List the full names of all the people who are named in the article below about climate change and women in Chivi, in order of first appearance.

Start of Excerpt

The effects of climate change continue to burden most women in Chivi.

According to the United Nations, 80% of people displaced by climate change are women, and such is the case of Mazarire Ward 13 Village Chivi.

Chivi is characterised by poor soils, frequent droughts and receives about 530mm of rainfall per annum. The area falls under the agricultural Region 5, which receives low rainfall, leading to depressed crop production.

Ward 13 resident Edina Marabi said climate change is now a burden on most women since they now walk long distances to look for water .

“Our area is very dry we used to have boreholes but it seems the water table is now very low and we have to walk long distances in search of water,we also grow small grains like sorghum, millet and rapoko,’’ said Marabi.

Marabi applauded the government on the new farming method; Pfumvudza a concept that is aimed at climate proofing agriculture by adopting conservation farming on small pieces of land.

“The new farming method is a great initiative, but it seems that women are the ones that are supposed to be in the fields, honestly men are not helping in the fields,” added Marabi.

Rural to Urban migration is also very common among women in Chivi due to prolonged drought ,Zarurai Mukumba is now a house maid in Zvishavane after she left her rural home .

“Life in the village has not been easy ,we used to depend much on agriculture but we are not producing anything in the fields. I migrated to Zvishavane where I am working as a maid to make ends meet , being a mother is not easy because every time you have to struggle to put food on the table,’’ said Mukumba.

In 2012 a local Non Governmental Organisation (NGO), World Vision assisted with solar powered irrigation and drilling of community boreholes but this is now a thing of the past since the water table is now very low for boreholes to produce water, and have since dried up.

The brewing of Mukumbi beer made from Amarula wild fruits/Mapfura has become a business opportunity for women in Chivi as it brings some income for survival. Vidia Chandinedza from ward 1 Mukotosi village expressed how she is benefitting from Amarulas.

“After noticing that bottled alcohol was expensive, I managed to make my own beer and everyone in the village comes to buy. The greatest challenge is some men take advantage, they do not pay after drinking this brew ,sometimes we end up fighting with these clients which is not safe at all,” narrated Chandinedza.

Women ‘s Coalition of Zimbabwe Chairperson Alice Maqata said most rural women depend on agriculture for their livelihood and the recurrent drought attributed to climate change has impacted them negatively.

“ Life has become difficult; some women are even leaving their children to take care of each other while they look for jobs to feed the family. Climate change has shattered hopes of most rural woman, single or married, to provide and protect the future of her children since they rely mostly on agriculture,” said Maqata.

End of Excerpt
Start of Entries shown

Relaxed structures: FePt

Shear strain was applied to FePt between [110] and [001]. The strain is the decrease of the right angle between them, in hundredths of a radian. Only the atoms relaxed in the strained cells.

FePt (P4/mmm), spin-polarized, relaxed in r2SCAN (VASP):
{"group": "P4/mmm", "cell": {"a": 2.729, "c": 3.734}, "sites": [["Fe", "1a", 0, 0, 0], ["Pt", "1d", 0.5, 0.5, 0.5]]}

FePt (P4/mmm), spin-polarized, relaxed in TM (VASP):
{"group": "P4/mmm", "cell": {"a": 2.691, "c": 3.731}, "sites": [["Fe", "1a", 0, 0, 0], ["Pt", "1d", 0.5, 0.5, 0.5]]}

FePt (P4/mmm), spin-polarized, relaxed in revTPSS (VASP):
{"group": "P4/mmm", "cell": {"a": 2.69, "c": 3.729}, "sites": [["Fe", "1a", 0, 0, 0], ["Pt", "1d", 0.5, 0.5, 0.5]]}

FePt (P4/mmm), +1.5% shear strain between [110] and [001], spin-polarized, relaxed in r2SCAN (VASP):
{"group": "C2/m", "cell": {"a": 3.859, "b": 3.859, "c": 3.734, "beta": 90.86}, "sites": [["Fe", "2a", 0, 0, 0], ["Pt", "2d", 0, 0.5, 0.5]]}

FePt (P4/mmm), +1.5% shear strain between [110] and [001], spin-polarized, relaxed in PBEsol (GPAW):
{"group": "C2/m", "cell": {"a": 3.801, "b": 3.801, "c": 3.734, "beta": 90.86}, "sites": [["Fe", "2a", 0, 0, 0], ["Pt", "2d", 0, 0.5, 0.5]]}

FePt (P4/mmm), +1.5% shear strain between [110] and [001], spin-polarized, relaxed in LDA (VASP):
{"group": "C2/m", "cell": {"a": 3.766, "b": 3.766, "c": 3.687, "beta": 90.86}, "sites": [["Fe", "2a", 0, 0, 0], ["Pt", "2d", 0, 0.5, 0.5]]}

FePt (P4/mmm), +1.5% shear strain between [110] and [001], spin-polarized, relaxed in TM (VASP):
{"group": "C2/m", "cell": {"a": 3.805, "b": 3.805, "c": 3.731, "beta": 90.86}, "sites": [["Fe", "2a", 0, 0, 0], ["Pt", "2d", 0, 0.5, 0.5]]}

FePt (P4/mmm), +1.5% shear strain between [110] and [001], spin-polarized, relaxed in revTPSS (VASP):
{"group": "C2/m", "cell": {"a": 3.804, "b": 3.804, "c": 3.728, "beta": 90.86}, "sites": [["Fe", "2a", 0, 0, 0], ["Pt", "2d", 0, 0.5, 0.5]]}

FePt (P4/mmm), +3% shear strain between [110] and [001], spin-polarized, relaxed in r2SCAN (VASP):
{"group": "C2/m", "cell": {"a": 3.86, "b": 3.859, "c": 3.734, "beta": 91.72}, "sites": [["Fe", "2a", 0, 0, 0], ["Pt", "2d", 0, 0.5, 0.5]]}

FePt (P4/mmm), +3% shear strain between [110] and [001], spin-polarized, relaxed in PBEsol (GPAW):
{"group": "C2/m", "cell": {"a": 3.801, "b": 3.801, "c": 3.735, "beta": 91.72}, "sites": [["Fe", "2a", 0, 0, 0], ["Pt", "2d", 0, 0.5, 0.5]]}

FePt (P4/mmm), +3% shear strain between [110] and [001], spin-polarized, relaxed in LDA (VASP):
{"group": "C2/m", "cell": {"a": 3.766, "b": 3.766, "c": 3.687, "beta": 91.72}, "sites": [["Fe", "2a", 0, 0, 0], ["Pt", "2d", 0, 0.5, 0.5]]}

FePt (P4/mmm), +3% shear strain between [110] and [001], spin-polarized, relaxed in TM (VASP):
{"group": "C2/m", "cell": {"a": 3.806, "b": 3.805, "c": 3.732, "beta": 91.72}, "sites": [["Fe", "2a", 0, 0, 0], ["Pt", "2d", 0, 0.5, 0.5]]}

FePt (P4/mmm), +3% shear strain between [110] and [001], spin-polarized, relaxed in revTPSS (VASP):
{"group": "C2/m", "cell": {"a": 3.804, "b": 3.804, "c": 3.729, "beta": 91.72}, "sites": [["Fe", "2a", 0, 0, 0], ["Pt", "2d", 0, 0.5, 0.5]]}

FePt (P4/mmm), +4.5% shear strain between [110] and [001], spin-polarized, relaxed in r2SCAN (VASP):
{"group": "C2/m", "cell": {"a": 3.86, "b": 3.859, "c": 3.735, "beta": 92.58}, "sites": [["Fe", "2a", 0, 0, 0], ["Pt", "2d", 0, 0.5, 0.5]]}

FePt (P4/mmm), +4.5% shear strain between [110] and [001], spin-polarized, relaxed in PBEsol (GPAW):
{"group": "C2/m", "cell": {"a": 3.802, "b": 3.801, "c": 3.735, "beta": 92.58}, "sites": [["Fe", "2a", 0, 0, 0], ["Pt", "2d", 0, 0.5, 0.5]]}

FePt (P4/mmm), +4.5% shear strain between [110] and [001], spin-polarized, relaxed in LDA (VASP):
{"group": "C2/m", "cell": {"a": 3.767, "b": 3.766, "c": 3.688, "beta": 92.58}, "sites": [["Fe", "2a", 0, 0, 0], ["Pt", "2d", 0, 0.5, 0.5]]}

FePt (P4/mmm), +4.5% shear strain between [110] and [001], spin-polarized, relaxed in TM (VASP):
{"group": "C2/m", "cell": {"a": 3.806, "b": 3.805, "c": 3.732, "beta": 92.58}, "sites": [["Fe", "2a", 0, 0, 0], ["Pt", "2d", 0, 0.5, 0.5]]}

FePt (P4/mmm), +4.5% shear strain between [110] and [001], spin-polarized, relaxed in revTPSS (VASP):
{"group": "C2/m", "cell": {"a": 3.805, "b": 3.804, "c": 3.729, "beta": 92.58}, "sites": [["Fe", "2a", 0, 0, 0], ["Pt", "2d", 0, 0.5, 0.5]]}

End of Entries shown

- The answer: Edina Marabi, Zarurai Mukumba, Vidia Chandinedza, Alice Maqata